The settlement ends a case in which a federal judge in Los Angeles found the defendants liable for $33.8 million in fines and penalties. The defendants, however, had no more money to pay the judgment, the Federal Trade Commission said Thursday.
The deal, stemming from a 2011 case against Forensic Case Management Services Inc., owner David M. Hynes II and other officers, permanently bars the operators from the debt collection business.
The case was part of an FTC crackdown on abusive debt-collection practices, especially as the sluggish recovery from the Great Recession pushed more consumers into debt.
Employees of the company, which did business as Rumson, Bolling & Associates, among other names, violated federal law by berating and threatening people in pursuit of old debts and improperly disclosing information about those debts to employers, co-workers and others, the FTC said.
"Several consumers reported that defendants even threatened to dig up the bodies of consumers' deceased relatives for alleged nonpayment of funeral bills," the agency said.
The company also allegedly deceived its clients, reneging on a "no recovery, no fee" pledge in its collection of old debts. In many cases, the company kept more of the money it collected than it was entitled to, and in some instances added fees, the FTC said.
In 2011, a federal judge halted the company's operations.

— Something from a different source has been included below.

First-principles data

breakdown of CHNH$_{2}$ already adsorbed on ruthenium (10$\bar{1}$5) into NH$_{2}$* and CH* was studied in RPBE//rev-vdW-DF2, where its E$_{a}$ from the adsorbed reactant equals 0.94 eV.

Under the settlement, Forensic Case Management, Specialized Recovery Inc. and Commercial Receivables Acquisition Inc., along with Hynes and former executive Lorena Quiroz-Hynes, will be required to pay $700,000 because they cannot afford to pay the rest, the FTC said.
Two others connected to the companies, James S. Hynes and Heather True, agreed to smaller judgments that were suspended because of their inability to pay.
None of them admitted any wrongdoing, said their attorney, Christopher L. Pitet of Newport Beach.
"From Day One, we have denied doing anything wrong," Pitet said. "We had extensive training and policies in place to prevent abusive debt-collection practices, and to the extent any employees engaged in those practices … it was against company policy."
In a separate settlement, three companies controlled by David Hynes — Vesper Collins, Ramillies, both of Sherman Oaks, and Innsbruck — agreed to pay $403,487. The companies weren't involved in the alleged debt-collection violations, but profited from them, the FTC said.